The aim is to capture the essence of a group of people. You do this by observing their browsing and buying habits, behavior, attitudes, pain points, and price insensitivities.
PERSONA NON GRATA
Lightweight personas are often more stereotype than persona, and can end up providing marginal marketing value and even worse consume an embarrassingly large amount of resource to create. Are personas a waste of time and money? Absolutely not! Personas are not the problem, bad personas are the problem.
He doesn’t downplay the importance and utility of well-designed, researched personae. Instead, he calls attention to the things personae overlook.
Think about everyone you know who might fit into the same persona profile as you. Would their emotional reaction to various stimuli always be in line with yours? Maybe, maybe not. But the science of marketing doesn’t cotton to complacent uncertainty.
Chris Ross went on to explain how to supplement persona-building with a more nuanced model. His first suggestion was — you guessed it — emotions.
Personas that fail to explore emotional dynamics provide a very flat view of consumers and lack the depth that can potentially form more interesting and engaging messaging and content.
Emotions are not static, they shift and evolve depending on where a consumer may be in their journey and the urgency or implication of their decision. Savvy marketers recognize a richer, holistic view of emotion renders higher quality personas.
Scientific techniques can bridge the gap between the academic study of emotion and its practical application. On the Forrester blog, Victor Mulligan expressed his optimism about this:
…the gulf between the science of emotion and the business of emotion is closing, creating a set of new tools to convert great experiences into sustained growth.

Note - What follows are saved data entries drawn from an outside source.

Relaxed structures from a DFT study of an O vacancy near the interface of amorphous Al2O3 on ZnO(11-20)

They can include metastable forms and reference structures, such as a clean host or a free molecule. Learned potentials proposed many of the starting structures, and made any amorphous part.

A reaction's end (Al50H2O138Zn64), relaxed in HSE06:
254
Lattice="11.2082 0 0 0 10.4233 0 0 0 24.4161" pbc="T T T"
Zn 7.515 2.68 0.266
O 3.929 7.149 0.508
O 9.665 1.727 0.607
Zn 3.828 5.145 0.613
O 7.551 10.036 0.579
Zn 9.542 10.195 0.594
O 7.55 4.583 0.717
O 3.768 2.063 0.833
Zn 1.852 2.609 0.795
O 1.866 4.614 0.757
O 9.474 7.264 0.849
Zn 1.988 7.907 0.779
Zn 7.636 7.91 0.811
O 1.986 9.804 0.812
Zn 3.732 0.056 0.913
Zn 9.304 5.23 0.928
O 6.708 2.067 2.197
Zn 4.825 7.798 2.245
Zn 6.716 0.114 2.288
Zn 10.345 2.516 2.271
O 4.723 4.633 2.282
Zn 6.631 5.19 2.256
O 6.676 7.189 2.339
O 4.862 9.788 2.323
O 10.379 9.763 2.341
O 1.036 1.962 2.398
Zn 4.866 2.667 2.385
O 10.404 4.513 2.368
O 1.121 7.17 2.432
Zn 10.481 7.81 2.431
Zn 1.027 10.397 2.355
Zn 1.029 5.219 2.471
O 3.901 1.957 3.944
O 9.467 1.952 3.935
Zn 7.606 2.61 3.856
O 7.581 4.581 3.913
Zn 3.867 5.218 3.95
O 3.906 7.194 3.888
Zn 7.619 7.796 3.946
O 7.606 9.783 3.884
Zn 2.024 2.563 3.99
O 2.019 4.544 4.004
Zn 9.452 5.16 3.989
O 9.483 7.141 3.988
Zn 2.046 7.827 4.021
O 2.027 9.797 3.98
Zn 3.901 10.395 3.952
Zn 9.471 10.399 3.954
O 6.705 1.945 5.509
Zn 10.427 2.554 5.546
O 4.81 4.553 5.549
Zn 6.681 5.178 5.539
Zn 4.833 7.78 5.535
Zn 6.704 10.389 5.53
O 1.092 1.941 5.608
Zn 4.84 2.572 5.563
O 10.429 4.531 5.576
Zn 1.082 5.166 5.623
O 1.098 7.146 5.61
O 6.692 7.155 5.554
Zn 10.438 7.77 5.583
O 4.838 9.757 5.552
O 10.43 9.752 5.56
Zn 1.087 10.386 5.593
Zn 7.649 2.526 7.139
O 7.635 4.503 7.123
O 3.888 7.132 7.141
O 7.654 9.74 7.13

But what should marketers do to track emotions? Again, Mulligan on Forrester’s CX Cast,:
It’s really important to look at your Customer Intelligence Suite and make sure that you’re not looking at one dimension but many dimensions that when brought together give you a pretty full view of customers and allows you to move from sort of ‘I get them’ to ‘Now I can anticipate them and design the kinds of experiences that trigger the responses I’m looking for.’
PERSONAE, MEET PERSADO
In the case of Persado customers, these brands have an audience base of millions. Reaching them as people rather than as an amorphous mass is a problem that can only be solved by artificial intelligence because the scale is too great for human marketing teams to handle.
Combining the insight of cross-channel device data with emotionally resonant content tailored to individuals will bring people-based marketing practices to a different level.

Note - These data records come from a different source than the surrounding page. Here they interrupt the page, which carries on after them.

O 3.15 9.131 13.541
O 9.166 1.5 14.035
O 7.246 3.598 14.177
O 3.96 6.155 14.168
O 1.56 3.836 14.593
O 6.7 6.144 14.577
O 0.805 6.438 14.598
O 8.736 9.3 14.634
O 3.559 1.184 14.694
Hf 0.074 2.596 14.684
Hf 4.548 8.134 14.693
In 2.226 10.554 14.681
Hf 5.428 4.416 14.765
Hf 10.441 7.977 14.992
O 6.77 0.323 15.169
O 0.41 0.498 15.181
Hf 2.411 5.569 15.486
Hf 7.853 2.221 15.563
O 1.151 8.907 15.619
O 9.65 3.579 15.696
O 3.678 3.975 15.883
O 6.164 8.503 15.901
O 3.771 9.822 16.077
Hf 4.894 0.655 16.199
O 5.857 2.618 16.25
O 9.221 6.531 16.217
O 3.316 7.229 16.381
Hf 8.014 10.06 16.404
Hf 7.143 6.877 16.451
O 8.98 0.847 16.598
O 5.7 5.432 16.726
O 0.855 2.268 16.842
O 10.068 9.491 16.882
Hf 2.249 8.673 17.235
Hf 10.878 0.533 17.283
Hf 9.342 4.736 17.253
Hf 2.63 3.087 17.403
O 1.802 5.059 17.411
O 8.005 3.217 17.471
O 6.162 10.743 17.583
O 3.603 1.17 17.721
O 7.925 8.414 17.726
Hf 6.231 4.005 17.984
O 0.639 7.514 18.033
O 1.488 10.55 18.04
O 7.654 5.615 18.234
H 4.09 6.138 18.268
O 4.347 3.581 18.476
O 10.575 4.493 18.768
Hf 9.921 8.62 18.788
O 8.572 10.431 18.783
O 10.453 1.411 19.139
O 3.073 8.945 19.126
Hf 6.714 9.637 19.095
Hf 1.018 5.882 19.222
N 3.808 6.457 19.208
O 6.001 7.799 19.267
Hf 3.027 10.991 19.42
O 2.071 3.042 19.467
O 2.991 5.603 19.803
O 9.06 7.177 19.868
O 6.137 4.376 20.082
Hf 0.179 2.98 20.221
Hf 7.165 6.33 20.223
O 4.925 10.147 20.219
O 10.48 9.837 20.282
Hf 9.033 0.546 20.457
Hf 4.091 3.437 20.456
O 3.957 1.452 20.589
O 7.212 1.68 20.584
O 0.5 7.4 20.571
Hf 4.302 8.098 20.586
O 7.306 10.171 21.033
O 0.361 4.88 21.104
O 8.489 5.05 21.245
O 1.927 10.764 21.161
O 9.528 2.448 21.348
O 5.493 6.73 21.437
Hf 5.715 0.632 21.639
Hf 0.871 9.05 21.697
Hf 7.447 3.413 21.792
Hf 9.899 6.495 21.836
O 3.17 4.413 21.933
O 1.061 2.394 22.013
O 7.845 7.49 22.005
O 2.824 8.056 21.953
O 5.38 2.723 22.159
O 9.354 0.076 22.404
O 10.04 8.476 22.622
O 4.214 10.909 22.779
Hf 2.414 0.99 22.928
Hf 8.082 9.488 22.88
Hf 1.323 4.392 23.017
O 6.437 4.763 23.067
O 0.709 6.426 23.113
Hf 10.185 1.752 23.348
Hf 6.45 6.77 23.363
O 6.777 0.266 23.493
O 8.163 2.724 23.518
O 6.122 8.81 23.519
Hf 4.446 4.303 23.559
O 4.527 6.365 23.833
O 1.198 9.013 23.773
O 0.767 0.559 23.901
O 2.97 2.728 23.861
O 9.292 6.231 23.882
Hf 2.631 7.265 23.942
O 10.719 3.645 23.961
O 2.514 5.17 24.455
Hf 5.011 10.23 24.56
Hf 10.483 7.834 24.672
O 8.556 8.928 24.777
O 3.114 0.343 24.921
O 3.54 8.821 24.919
O 9.322 1.113 25.071
Hf 7.394 1.776 25.148
O 5.023 3.79 25.438
In 9.403 4.745 25.358
O 6.891 6.499 25.353
O 5.475 1.053 25.584
O 1.294 7.322 25.554
Hf 1.77 9.998 25.603
In 3.547 2.184 25.896
O 7.793 3.623 26.213
O 10.845 9.428 26.215

A periodic cell (HHf40In52NO157, charge +2), relaxed in r2SCAN:
251
Lattice="11 0 0 0 11 0 0 0 26.2338" pbc="T T T"
O 9.525 7.088 0.239
Hf 7.714 8.081 0.195
Hf 5.642 5.387 0.308
O 5.831 9.414 0.259
O 0.001 4.534 0.373
In 1.836 5.633 0.499
O 3.937 6.356 0.468
O 1.032 0.789 0.583
In 9.821 0.197 0.671
O 7.703 0.863 0.768
O 2.703 3.633 0.993
O 2.771 9.633 1.114
In 4.276 8.216 1.329
In 5.697 0.298 1.4
In 0.731 2.879 1.42
O 3.753 1.23 1.597
O 6.52 7.081 1.567
O 8.661 9.317 1.617
O 9.869 1.974 1.927
In 10.749 8.271 1.857
O 1.542 7.17 2.005
In 7.88 2.84 2.059
O 5.588 4.543 2.099
In 2.09 0.117 2.457
O 6.068 1.965 2.661
In 4.176 3.031 2.692
O 0.941 4.687 2.889
O 0.197 10.11 3.026
O 8.172 4.673 3.158
O 5.599 10.147 3.239
O 1.316 1.917 3.306
O 4.305 7.43 3.342
In 7.502 9.242 3.298
In 6.315 6.008 3.441
In 10.112 5.334 3.594
In 2.362 6.395 3.725
O 10.024 7.439 3.691
In 10.244 1.473 3.98
O 8.209 1.996 4.109
O 3.481 4.504 4.128
O 7.124 7.621 4.424
O 2.652 10.554 4.513
In 6.3 0.942 4.614
In 1.575 3.573 4.633
O 4.304 2.003 4.658
In 4.23 9.037 4.791
O 10.397 3.45 4.892
O 7.891 10.442 4.936
In 0.758 9.556 5.003
O 2.236 8.023 5.171
In 8.119 3.723 5.33
O 6.31 5.079 5.398
O 1.278 5.582 5.506
In 8.887 7.56 5.57
O 10.706 0.456 5.711
O 9.179 5.54 5.663
In 4.746 3.715 5.823
O 5.07 10.686 6.136
In 3.184 0.864 6.153
O 6.655 2.447 6.231
O 1.825 2.569 6.44
O 10.329 8.867 6.445
O 4.567 7.931 6.615
In 8.973 10.546 6.674
In 10.762 4.851 6.844
In 2.595 6.737 6.898
O 7.548 7.92 7.138
O 4.102 5.212 7.201
In 5.948 6.362 7.186
O 4.191 2.347 7.486
In 0.314 1.624 7.568
O 9.791 3.154 7.669
O 1.868 10.933 7.655
In 5.66 9.404 7.844
In 6.023 1.468 7.963
O 1.481 5.031 8.111
O 7.385 10.813 8.083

We know that the mathematically best-performing, emotionally attuned message still will not resonate 100% of the time to 100% of your audience. Beyond vertical-specific, beyond regionally specific, finding the right emotion for each person is shifting the paradigm of personalization.
There are countless ways to express a single message, but which way is the most compelling for a given person? Our thousands of experiments have shown up to a 500% difference in performance between the most relevant and effective emotion and the least.
EMOTIONAL PERSONALIZATION WITH PERSADO ONE
Persado’s complementary approach to persona design is to identify the emotions that work best to inspire action for each unique audience member. We call this their Emotive ID.
The Emotive ID will go beyond the persona model. Sufficient data will allow our cognitive-content platform to automatically design message variations for each person with each campaign, across channels, and throughout the customer lifecycle.
Persado adds layers to your marketing practice — a vital addition to your Customer Intelligence Suite and a scalable, efficient, effective solution for putting that intelligence to use. With Persado, we will not only develop the most effective segmentation for your audience, we’ll also take action on the insight gained.